Overview
A truth table is a systematic tabular representation that lists every possible combination of input values for a boolean function and shows the corresponding output for each. Truth tables are the fundamental language of digital logic — they completely and unambiguously define any logic gate, combinational circuit, or boolean expression.
For a circuit with N input variables, the truth table has 2^N rows (one per unique input combination). Inputs are typically listed in binary counting order from all zeros to all ones. For a 2-input gate, that is 4 rows (00, 01, 10, 11). For a 3-input circuit, 8 rows. For a 4-input circuit, 16 rows.
The truth table generator in the simulator displays the truth table for any gate you click on, showing real-time highlighted rows as you toggle inputs.
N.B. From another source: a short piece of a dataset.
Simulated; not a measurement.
{"formula": "BaMgCuGe2", "space_group": "I-4m2", "property": "orbital make-up of the electronic states", "method": {"name": "r²SCAN, with Löwdin's projections of the states", "program": "our DFT code", "known_error": "In our tests on 61 crystals, our DFT code and VASP agreed within 0.05 eV on a centre and 1 point on a share nine times in ten, but another choice of orbitals often changes a share by 10 to 60% of itself, and typically moves a centre by 0.1 eV, or by 0.3 for an early metal's d and 0.7 for a metal's p."}, "notes": ["Our DFT code projects the states on free atoms' orbitals, made orthogonal by Löwdin's method, and our own script averages over energy, so counts and shares are approximate.", "A shell's centre is the mean energy of the middle 80% of its filled states, over all its element's atoms, and its marks are the means around their 10% and 90% points. Its count includes its share of the bonds, so a formally empty shell has one too.", "Energies are from the Fermi level, and states are counted down to −12 eV, or −17 for Ba 5p, Ge 4s and Ge 4p. A shell may have gaps between its marks, so its centre is a mean and needn't be a level. Weight in a distant band can pull a mark far out, and the centre too.", "Densities of states are of both spins, and are converged to about 5%, except beside narrow peaks and in dips. Those at the Fermi level are averaged over about 0.1 eV, so beside a steep edge they take in its tail.", "The rest of the states lies in shells that aren't named, such as most elements' outer s, or in no orbital, as between the atoms. Most metals' empty p shells aren't projected on, so their neighbours' counts and shares take in part of that weight.", "The empty d shell of Ba is projected on for the shares, and not for the counts.", "The d shell of Ba is wide enough to take in part of the neighbours' states, so its weight at the Fermi level can be too high.", "These states are calculated without spin–orbit coupling, which would split Ba 5p."], "structure": {"cell": {"a": 4.493, "c": 10.978}, "sites": [["Ba", "2a", 0, 0, 0], ["Mg", "2c", 0, 0.5, 0.25], ["Cu", "2d", 0, 0.5, 0.75], ["Ge", "4e", 0, 0, 0.3816]], "relaxed_in": "r²SCAN", "starting_structure": "a calculated one from the Alexandria database"}, "values": {"filled_shells": {"Ba 5p": {"electrons_per_atom": 6.0, "centre_eV": -13.29, "lower_mark_eV": -13.5, "upper_mark_eV": -12.2}, "Cu 3d": {"electrons_per_atom": 9.8, "centre_eV": -2.7, "lower_mark_eV": -3.2, "upper_mark_eV": -1.8}, "Ge 4s": {"electrons_per_atom": 1.6, "centre_eV": -8.31, "lower_mark_eV": -9.7, "upper_mark_eV": -4.4}, "Ge 4p": {"electrons_per_atom": 3.7, "centre_eV": -2.22, "lower_mark_eV": -5.3, "upper_mark_eV": -0.6}}, "states_at_the_fermi_level_per_eV_per_atom": 0.28, "mean_states_per_eV_per_atom_in_ranges_from_the_fermi_level": {"−1.5 to 0 eV": 0.57, "−0.3 to 0 eV": 0.32, "0 to 0.3 eV": 0.27, "0 to 1.5 eV": 0.28}, "shares_at_the_fermi_level_percent": {"Ge 4p": 61, "Ba 5d": 18, "Cu 3d": 9, "Ge 4s": 3, "the rest": 9}, "states_at_the_fermi_level_per_eV_per_atom_of_its_element": {"Ba 5d": 0.25, "Cu 3d": 0.12, "Ge 4s": 0.02, "Ge 4p": 0.43}}, "ground_state": {"method": "r²SCAN", "program": "our DFT code", "energy_above_hull_meV_per_atom": 55, "magnetic_order": "none"}, "notes_on_the_results": {"notes": ["Within 1.5 eV of the Fermi level the density of states, per eV and atom and averaged over about 0.1 eV, is highest (0.94) at −1.45 eV. Within 1.5 eV of the Fermi level it is lowest (0.14) at +0.65 eV."]}, "run_times": {"this_property": ["Our DFT code, r²SCAN single point with density of states, 2 runs (5 atoms, 9×9×9 k-mesh, 16×16×16 k-mesh for the density of states): 56 to 57 s each on 4 vCPUs (AMD EPYC).", "Of these, the runs added for the analysis of the shells (methods run: r²SCAN) used 3.7 vCPU-minutes.", "Of these, the runs added for the analysis of the Fermi level (methods run: r²SCAN) used 3.8 vCPU-minutes.", "A calculation may also rest on runs that weren't added for it."]}}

The prebuilt circuit library also shows truth tables for complete circuits like adders, multiplexers, and decoders.
How It Works
To generate a truth table manually: list all input variables as column headers, then add an output column. Fill in the rows using binary counting order for the inputs (start from all zeros). Evaluate the boolean function for each row to determine the output.
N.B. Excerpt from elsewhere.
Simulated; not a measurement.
{"formula": "BaLa", "space_group": "P4/nmm", "property": "optical response and colour of a metal", "method": {"name": "r²SCAN", "program": "dft", "known_error": "In our tests on 21 metals, its reflectance near 633 nm missed the measured one by 4 percentage points in the median, but by 19 to 28 in copper, TiN and AuAl₂, and in an earlier test by 38 in VN."}, "notes": ["The spectrum is that of independent particles, without local fields or spin–orbit coupling. The free electrons' damping isn't calculated, but taken as 0.1 eV. The transitions between bands are smeared by 0.1 eV, and their lifetimes, which would smooth peaks and dips, are left out.", "A reflectance is a flat surface's at normal incidence, and the colour is that of its mirror reflection in daylight. They and ε are means over polarisations. The film is free-standing and has that mean ε, and the sunlight is AM1.5G. The sphere is far smaller than the wavelength, and a value for a range is a mean over photon energy.", "These are the figures of the magnetic order that is given, and can change much with that order. The plasma energy and colour can be far off if the moments are false. r²SCAN misplaces the f levels of La, so the transitions from or to them are unreliable.", "The lowest plasmon is taken as the first energy at which ε₁ rises through zero with an ε₂ under 2, or under 5 if that zero is sharp. The strongest peak of energy loss can lie far higher.", "The remaining notes are on the crystal's structure and ground state.", "r²SCAN can give a metal moments that are too large, or that the real one lacks, and can choose the wrong order."], "structure": {"origin_choice": 2, "cell": {"a": 4.102, "c": 11.849}, "sites": [["Ba", "2c", 0.25, 0.25, 0.154], ["La", "2c", 0.25, 0.25, 0.6009]], "relaxed_in": "r²SCAN", "starting_structure": "a calculated one from the Alexandria database"}, "values": {"unscreened_plasma_energy_of_free_electrons_eV": 2.67, "least_unscreened_plasma_energy_over_polarisations_eV": 2.13, "polarisation_of_plasmon_and_onset": "across c", "lowest_plasmon_eV": 7.89, "interband_onset_eV": null, "reflectance_percent": {"450 nm": 60, "550 nm": 59, "633 nm": 60, "650 nm": 61}, "permittivity_at_633_nm": {"ε1": -7.2, "ε2": 14}, "interband_ε2": {"0.5 eV": 48, "0.75 eV": 37, "1 eV": 34, "1.25 eV": 26, "1.5 eV": 21, "2 eV": 14, "3 eV": 5.3, "5 eV": 1.9}, "plasmonic_quality_−ε1/ε2_at_633_nm": 0.5, "colour_CIELAB": {"L*": 81, "a*": 1, "b*": 0, "C*": 1}, "sunlight_absorbed_by_an_opaque_piece_percent": 39, "daylight_through_a_10_nm_film_percent": 34, "width_of_hyperbolic_range_eV": 0.0, "absorption_of_a_small_sphere_in_water_um2_per_um3": {"400 to 700 nm": 29, "700 to 1350 nm": 6.1}, "mean_interband_ε2_from_800_to_2500_nm": 33}, "ground_state": {"method": "r²SCAN", "program": "dft", "energy_above_hull_meV_per_atom": 86, "magnetic_order": "ferromagnetic"}, "notes_on_the_results": {"notes": ["The free electrons' plasma energy is 2.67 eV (2.9 across c and 2.1 along c). The plasmon is given for light polarised across c, where the crystal conducts best. That polarisation's ε₁ first rises through zero at 0.82 eV, but with an ε₂ of 30 that is too damped to count as a plasmon. The lowest zero that is sharp, or has little loss, is the plasmon at 7.89 eV. By axis, the lowest plasmons are: 7.89 eV (a zero at 0.82 eV is too damped) across c and 7.82 eV (a zero at 0.26 eV is too damped) along c.", "For light polarised across c, the ε₂ of the transitions between bands is already over 1 at 0.3 eV, the lowest energy that is looked at, so no onset is given. A clear window, in which it stays under 1 just above the plasmon, is looked for only where the plasmon lies under 5 eV.", "At 633 nm, depending on the polarisation, it reflects 60% across c and 62% along c, a contrast of 3 points by the unrounded values.", "Between 0.5 and 5 eV, a small sphere of it in water absorbs with its most prominent peak at 4.36 eV, where its cross-section for each volume is 195 μm² per μm³ and ε is −2.7 + 2.0i. The sphere's plasmon needs ε₁ near −3.5 and a small ε₂.", "From 0.3 eV, the lowest energy that is looked at, to 0.73 eV, ε₁ is negative for one polarisation and positive for another, and that is the widest of several such stretches. But to count as hyperbolic it has to be larger in size than ε₂ in both, and no such range is 0.05 eV wide. Within that stretch it comes nearest at 0.40 eV, where ε is −27 + 59i across c and 27 + 57i along c."]}, "run_times": {"this_property": ["r²SCAN single point with independent-particle optics (4 atoms, 1,152 k-points, 110 bands, k·p interpolation between the k-points, spin-polarised): 96 s on 16 vCPUs (AMD EPYC)."]}}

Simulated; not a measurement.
{"formula": "Cs2TeI6", "space_group": "Fm-3m", "property": "an insulator's optical gap, which is its quasiparticle gap less the exciton's binding", "method": {"name": "G₀W₀ with the Bethe–Salpeter equation, starting from the crystal as relaxed in r²SCAN+rVV10", "program": "dft", "as_run": ["Optical gap by G₀W₀ and the Bethe–Salpeter equation, in the DFT code, from r²SCAN's states on its structure from r²SCAN+rVV10. Spin–orbit coupling, phonons and the ions' screening are left out."], "by_quantity": ["optical gap: G₀W₀ and the Bethe–Salpeter equation, for the lowest exciton, which may be dark or indirect; estimated for the indirect exciton, with the direct one at 2.47 eV"], "in_general": "The lowest singlet exciton's binding energy is taken off G₀W₀'s gap from r²SCAN, which copper can make 1 eV too low. Spin–orbit coupling, phonons and the ions' screening are left out. The result missed 45 measured optical gaps above 3 eV by 0.4 eV on average, against HSE06's 0.8. It was 0.3 eV too high in d⁰ and f⁰ oxides under 5 eV, probably partly because our basis is incomplete, and averaged 0.3 too low above 5 eV. The DFT code calculates the quasiparticle levels and solves the equation. Our own scripts extrapolate both in k-points and basis, subtract the binding from the gap, and use the Wannier–Mott formula for an exciton that is too wide.", "caveats": ["No parameter was fitted to measurement, but r²SCAN is G₀W₀'s usual start here because it came nearest to measured gaps in tests, which may have included this crystal."]}, "notes": ["Optical gap by G₀W₀ and the Bethe–Salpeter equation, in the DFT code, from r²SCAN's states on its structure from r²SCAN+rVV10. Spin–orbit coupling, phonons and the ions' screening are left out."], "structure": {"cell": {"a": 11.683}, "sites": [["Cs", "8c", 0.25, 0.25, 0.25], ["Te", "4a", 0, 0, 0], ["I", "24e", 0.252, 0, 0]], "relaxed_in": "r²SCAN+rVV10", "starting_structure": "a calculated one from the Materials Project"}, "values": {"optical_gap_by_G₀W₀_and_the_Bethe–Salpeter_equation_in_eV": "1.95 (estimated for the indirect exciton, with the direct one at 2.47 eV)", "energy_of_the_lowest_direct_exciton_by_G₀W₀_and_the_Bethe–Salpeter_equation_in_eV": 2.47, "excess_of_the_least_direct_gap_over_the_band_gap_by_G₀W₀_before_the_exciton_in_eV": 0.52, "binding_energy_of_the_exciton_that_the_optical_gap_counts_in_eV": 0.27, "band_gap_by_G₀W₀_before_the_exciton_in_eV": 2.22, "is_found_to_have_a_dark_or_weak_lowest_exciton_with_no_bright_line_within_0.4_eV_(counted_as_no_if_its_brightness_isn't_calculated)": false}, "notes_on_the_results": {"notes": ["Band gap by G₀W₀: 2.22 eV, indirect, from W to L. The least direct gap is 2.74 eV, at L. In r²SCAN+rVV10 the valence-band top lies elsewhere, at Γ. G₀W₀ puts the band there 0.27 eV below its own top.", "On r²SCAN's bands, all moved by one shift, the equation binds the lowest singlet exciton by 0.32 eV below the least direct gap, with an electronic permittivity of 4.70 in the random-phase approximation, after numerical corrections to the 0.31 and 0.31 eV that meshes of 128 and 216 k-points give. On G₀W₀'s own levels, by a run on a coarse mesh, that becomes 0.27 eV.", "The lowest singlet (3 states alike) is dark, with an oscillator strength under 0.0001 per nm³. It sets the optical gap all the same, since it can still absorb a little, by itself or with a phonon. The first bright line lies about 21 meV above it.", "Optical gap: 1.95 eV, with a numerical error of about 0.12 eV. That is an estimate of the indirect exciton's energy. Only the direct exciton is calculated, which lies at 2.47 eV, and the indirect one is taken to be bound as strongly. Light makes an indirect exciton only with a phonon, so absorption begins weakly.", "Spin–orbit coupling narrows r²SCAN's gap by 0.22 eV, which isn't included."], "on_the_method": {"caveats": ["Optical gap: 1.95 eV, with a numerical error of about 0.12 eV. That is an estimate of the indirect exciton's energy."], "uncertainty_of_the_calculation": {"optical gap": "0.12 eV"}}}, "run_times": {"this_calculation": ["G₀W₀@r²SCAN quasiparticle energies with their ground state, 4 runs (9 atoms): from 24 s (1 k-point, 973 bands, 100 eV screening cutoff) to 81 s (1 k-point, 1,987 bands, 165 eV screening cutoff) on 4 vCPUs (Intel Xeon), summing to 3.4 min.", "G₀W₀@r²SCAN quasiparticle energies with their ground state, 2 runs (9 atoms): 25 s (3×3×3 k-mesh, 973 bands, 100 eV screening cutoff) and 50 s (1 k-point, 3,863 bands, 260 eV screening cutoff) on 16 vCPUs.", "r²SCAN+rVV10 single point with band energies (9 atoms, 3×3×3 k-mesh, bands at 4 k-points): 7 s on 4 vCPUs (Intel Xeon).", "r²SCAN single point, 2 runs (9 atoms): 7 s (3×3×3 k-mesh) and 9 s (5×5×5 k-mesh) on 4 vCPUs (Intel Xeon).", "r²SCAN single point with band energies, 6 runs (9 atoms): from 8 s (5×5×5 k-mesh, bands at 1 k-point) to 20 s (5×5×5 k-mesh, bands at 53 k-points) on 4 vCPUs (Intel Xeon), summing to 68 s.", "r²SCAN DFPT permittivity and Born charges with their ground state (9 atoms, 4×4×4 k-mesh, 6×6×6 k-mesh for the field's response in a reduced basis): 2.6 min on 16 vCPUs (Intel Xeon).", "BSE@r²SCAN singlet and triplet excitons with their ground state and RPA screening, 5 runs (9 atoms): from 25 s (32 k-points, 12 valence and 3 conduction bands, 320 empty bands in the screening, 50 eV screening cutoff) to 9.5 min (6×6×6 k-mesh, 12 valence and 3 conduction bands, 320 empty bands in the screening, 50 eV screening cutoff) on 16 vCPUs, summing to 17 min.", "BSE@G₀W₀@r²SCAN singlet exciton with its quasiparticle energies and ground state (9 atoms, 32 k-points, 12 valence and 3 conduction bands, 905 empty bands in the screening, 100 eV screening cutoff): 6.3 min on 16 vCPUs (AMD EPYC).", "r²SCAN+SOC single point with band energies (9 atoms, 3×3×3 k-mesh, with a search for the band edges over many further k-points): 29 s on 16 vCPUs (Intel Xeon).", "Together these used 7.7 vCPU-hours."]}}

For multi-output circuits (like adders with Sum and Carry outputs), add a column for each output. For a half adder with inputs A and B: the Sum column is A ⊕ B and the Carry column is A · B.
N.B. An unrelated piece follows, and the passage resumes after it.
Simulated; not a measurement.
{"formula": "Sc2Pd3Au3", "space_group": "R32", "property": "optical response and colour of a metal", "method": {"name": "r²SCAN", "program": "dft", "known_error": "In our tests on 21 metals, its reflectance near 633 nm missed the measured one by 4 percentage points in the median, but by 19 to 28 in copper, TiN and AuAl₂, and in an earlier test by 38 in VN."}, "notes": ["The spectrum is that of independent particles, without local fields or spin–orbit coupling. The free electrons' damping isn't calculated, but taken as 0.1 eV. The transitions between bands are smeared by 0.1 eV, and their lifetimes, which would smooth peaks and dips, are left out.", "A reflectance is a flat surface's at normal incidence, and the colour is that of its mirror reflection in daylight. They and ε are means over polarisations. The film is free-standing and has that mean ε, and the sunlight is AM1.5G. The sphere is far smaller than the wavelength, and a value for a range is a mean over photon energy.", "r²SCAN puts the filled d bands of Au too high, so any transitions from them begin too low, in a true metal by some tenths of an eV.", "The lowest plasmon is taken as the first energy at which ε₁ rises through zero with an ε₂ under 2, or under 5 if that zero is sharp. The strongest peak of energy loss can lie far higher. Over 8 eV ε₁ often grazes zero, so the plasmon can be many eV wide, and another zero could have counted. Its energy hasn't been tested against measurement."], "values": {"unscreened_plasma_energy_of_free_electrons_eV": 3.97, "polarisation_of_plasmon_and_onset": "none, as they are those of the mean ε", "lowest_plasmon_eV": 10.13, "interband_onset_eV": null, "reflectance_percent": {"450 nm": 47, "550 nm": 52, "633 nm": 52, "650 nm": 52}, "permittivity_at_633_nm": {"ε1": 5.2, "ε2": 22}, "interband_ε2": {"0.5 eV": 43, "0.75 eV": 22, "1 eV": 15, "1.25 eV": 14, "1.5 eV": 21, "2 eV": 22, "3 eV": 15, "5 eV": 8.5}, "colour_CIELAB": {"L*": 77, "a*": 0, "b*": 4, "C*": 4}, "sunlight_absorbed_by_an_opaque_piece_percent": 47, "daylight_through_a_10_nm_film_percent": 23, "width_of_hyperbolic_range_eV": 0.0, "absorption_of_a_small_sphere_in_water_um2_per_um3": {"400 to 700 nm": 13, "700 to 1350 nm": 5.8}, "mean_interband_ε2_from_800_to_2500_nm": 20}, "structure": {"cell": {"a": 7.601, "c": 8.316}, "sites": [["Sc", "6c", 0, 0, 0.2329], ["Pd", "9d", 0.2904, 0, 0], ["Au", "9e", 0.7361, 0, 0.5]], "relaxed_in": "r²SCAN", "starting_structure": "a calculated one from the Alexandria database"}, "ground_state": {"method": "r²SCAN", "program": "dft", "energy_above_hull_meV_per_atom": 99, "magnetic_order": "none"}, "notes_on_the_results": {"notes": ["The mean ε₁ first rises through zero at 1.09 eV, but with an ε₂ of 14 that is too damped to count as a plasmon. The lowest zero that is sharp, or has little loss, is the plasmon at 10.13 eV.", "Up to 8 eV, the mean ε₂ of the transitions between bands has local peaks of 22 at 1.8 eV and 15 at 4.2 eV. It is already over 1 at 0.3 eV, the lowest energy that is looked at, so no onset is given. A clear window, in which it stays under 1 just above the plasmon, is looked for only where the plasmon lies under 5 eV.", "At 633 nm, depending on the polarisation, it reflects 53% across c and 51% along c, a contrast of 3 points by the unrounded values.", "Between 0.5 and 5 eV, a small sphere of it in water absorbs with its most prominent peak at 1.08 eV, where its cross-section for each volume is 7.8 μm² per μm³ and ε is 1.0 + 12i for the polarisation that absorbs most. By 5 eV that cross-section has risen further, to 61. The sphere's plasmon needs ε₁ near −3.5 and a small ε₂.", "From 2.89 eV to 4.26 eV, ε₁ is negative for one polarisation and positive for another, and that is the widest of several such stretches. But to count as hyperbolic it has to be larger in size than ε₂ in both, and no such range is 0.05 eV wide. Within that stretch it comes nearest at 3.74 eV, where ε is 2.7 + 12i across c and −2.5 + 11i along c."]}, "run_times": {"this_property": ["r²SCAN single point with independent-particle optics (8 atoms, 432 k-points, 135 bands, k·p interpolation between the k-points): 80 s on 4 vCPUs (Intel Xeon)."]}}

Karnaugh maps (K-maps) are a graphical form of truth table that groups adjacent 1-cells to simplify boolean expressions — use the Karnaugh Map Solver to see this in action.
Real-World Applications
Truth tables provide a ground-truth specification for any gate or circuit, used to verify that an implementation matches the specification.
Starting from a verbal specification, truth tables capture the desired behaviour before converting to gate circuits.
Digital logic coursework universally uses truth tables to specify circuits and to derive boolean expressions via sum-of-minterms.
Truth tables directly map to Verilog/VHDL test vectors for simulating hardware description language designs.
The 1-rows of a truth table give minterms for SOP form; the 0-rows give maxterms for POS form.
Try It in the Interactive Simulator
Build Truth Table Generator circuits in real time — drag gates, connect wires, toggle inputs, and see outputs update instantly.
Frequently Asked Questions
- What is a truth table?
A truth table is a table showing all possible input combinations and the corresponding output for a logic gate or boolean function. For N inputs, it has 2^N rows.
- How do you generate a truth table for a 3-input AND gate?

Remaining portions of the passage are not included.